Bank of England Pushes Interest Rates Lower
In an announcement made on Thursday, the Bank of England outlined a series of measures intended to buffer the country’s economy during the unstable period many analysts believe awaits it following the UK’s decision to secede from the European Union. These measures included a further decrease in the country’s already lowered interest rates and a massive program of bond purchases of both public and private bond issues to stimulate economic growth.
The most drastic measure of the new program is a reduction of UK interest rates from the current 0.5 percent to 0.25 percent, coinciding with a comment by Bank of England Governor Mark Carney that the rates could be pushed even lower if needed. The new interest rate is accompanied by a policy of lending directly to smaller banks issuing loans to consumers, which is intended to make the new lower interest rate available to those taking out loans for small businesses, homes, automobiles and other expenses. According to Mr. Carney, banks that fail to pass on the savings from the lowered interest rate will be subject to a financial penalty from the Bank of England.

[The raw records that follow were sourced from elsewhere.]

O 6.519 8.817 27.881
Hf 6.541 4.916 28.218
O 10.002 7.95 28.348
O 1.98 6.908 28.4
O 7.296 1.135 28.518
O 10.42 3.915 28.525
O 2.27 3.793 28.644
Hf 8.907 2.496 28.704
O 4.935 3.668 28.775
Hf 3.409 5.471 28.821
O 8.052 6.175 28.873
Hf 9.984 5.854 29.082
O 5.255 6.387 29.172
O 2.798 9.727 29.196
O 10.649 10.336 29.2
Hf 0.862 8.512 29.309
Hf 5.628 1.883 29.534
O 0.954 1.868 29.665
O 7.33 3.472 29.726
Hf 5.79 8.328 29.713
O 5.444 10.489 29.986
O 3.756 1.51 30.213
O 11.101 6.934 30.435
Hf 2.384 2.97 30.527
O 9.312 1.886 30.594
O 2.938 5.11 30.704
O 7.407 8.197 30.685
Hf 3.641 10.368 30.848
Hf 10.929 0.491 30.912
O 9.564 4.674 31.051
O 4.427 8.471 31.206
O 0.937 9.361 31.214
O 5.872 2.515 31.558
Hf 7.956 3.248 31.722
O 1.973 0.858 31.918
O 1.076 3.69 31.968
Si 10.598 4.505 32.275
Si 7.734 8.398 32.255
O 3.521 3.376 32.396
O 7.092 4.934 32.38
O 9.195 7.836 32.515
Hf 11.188 7.871 32.48
O 9.902 0.094 32.593
O 2.416 7.212 32.58
O 7.487 9.948 32.616
Si 4.856 2.601 32.839
Hf 2.536 5.183 32.789
O 7.822 1.698 32.93
O 11.257 5.813 32.943
O 3.233 9.835 33.014
O 6.52 7.59 33.07
Si 8.426 0.242 33.237
O 4.289 1.108 33.185
Si 2.772 0.474 33.31
O 4.744 5.942 33.254
Hf 4.075 7.949 33.289
O 9.768 3.585 33.362
Si 6.395 5.935 33.407
O 5.465 3.317 34.169
O 11.206 8.729 34.257
O 1.945 0.774 34.622
O 2.463 5.197 34.74
O 7.206 5.832 34.812
O 8.271 0.058 34.853
Si 9.996 3.429 35.035
O 3.435 7.607 35.133
O 11.527 2.877 35.349
O 8.797 2.5 35.547
O 9.274 7.462 35.545
O 3.504 2.539 35.621
O 9.657 4.911 35.562
Si 5.131 2.798 35.705
Si 10.767 8.14 35.695
O 6.21 1.561 35.824
Si 1.974 1.954 35.752
Si 8.505 6.053 35.783
Si 2.457 6.445 35.772
Si 7.822 1.232 35.875
O 11.835 6.972 36.024
O 5.464 3.797 36.944
O 10.83 9.21 36.937
O 1.879 1.258 37.203
O 2.869 5.871 37.229
O 7.886 5.965 37.273
O 8.172 0.762 37.363
H 5.737 9.574 37.371
H 10.704 3.582 37.47
O 4.004 7.921 38.186
O 3.93 2.382 38.365

A periodic cell (FGe40H4Hf33O130Si82, charge -1), relaxed in r2SCAN:
290
Lattice="10.8885 0 0 0 10.8885 0 1.0953 -0.3708 38.3968" pbc="T T T"
O 8.3 8.109 0.018
Si 9.448 9.258 0.139
Si 4.027 3.854 0.159
Si 1.959 7.046 0.247
Si 4.023 9.424 0.229
Si 1.592 1.732 0.267
Si 7.2 6.956 0.341
Si 7.475 1.795 0.432
Si 9.108 3.601 0.437
Si 0.188 8.098 1.438
Si 2.821 0.082 1.493
Si 5.636 2.743 1.536
Ge 5.59 8.21 1.527
Si 8.464 0.026 1.57
Si 3.02 5.479 1.573
Ge 0.069 2.784 1.674
Si 8.295 5.399 1.673
Si 4.243 1.379 2.903
Si 9.744 6.779 2.932
Ge 1.524 9.508 2.885
Ge 7.005 9.582 2.942
Ge 1.55 4.186 2.975
Ge 4.307 6.828 3.033
Ge 9.744 1.301 3.106
Ge 6.919 4.078 3.065
Si 5.572 0.017 4.324
Si 2.911 2.737 4.312
Si 8.365 8.147 4.302
Si 8.355 2.723 4.415
Si 0.159 5.479 4.391
Si 2.91 8.221 4.353
Ge 5.631 5.478 4.502
Ge 0.242 10.825 4.463
Ge 6.972 1.335 5.743
Ge 1.545 6.842 5.743
Ge 1.605 1.402 5.811
Ge 4.183 4.084 5.811
Si 9.724 4.09 5.78
Ge 7.053 6.863 5.844
Ge 9.657 9.484 5.8
Si 4.263 9.56 5.76
Si 2.942 0.012 7.195
Si 8.34 0.017 7.181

In addition to lowering interest rates, the UK’s central bank also announced that it would be purchasing roughly £60 billion of government bonds and £10 billion in private sector bonds to stimulate growth and investment in the coming months. The majority of the capital injected into the economy through the private bond purchases is expected to go into service and manufacturing sector firms, with financial firms ineligible to receive cash injections through the program.
The new stimulus program is the Bank of England’s response to projections of both high inflation rates and a possible recession linked to the falling value of the GBP. As the economy and currency markets adjust to the effects of a British exit from the European tariff free zone, the value of the country’s currency is expected to continue to trend downward. With the new stimulus, however, the central bank hopes to create a counterbalance to that effect, staving off the worst possible outcomes of a potential Brexit-based recession.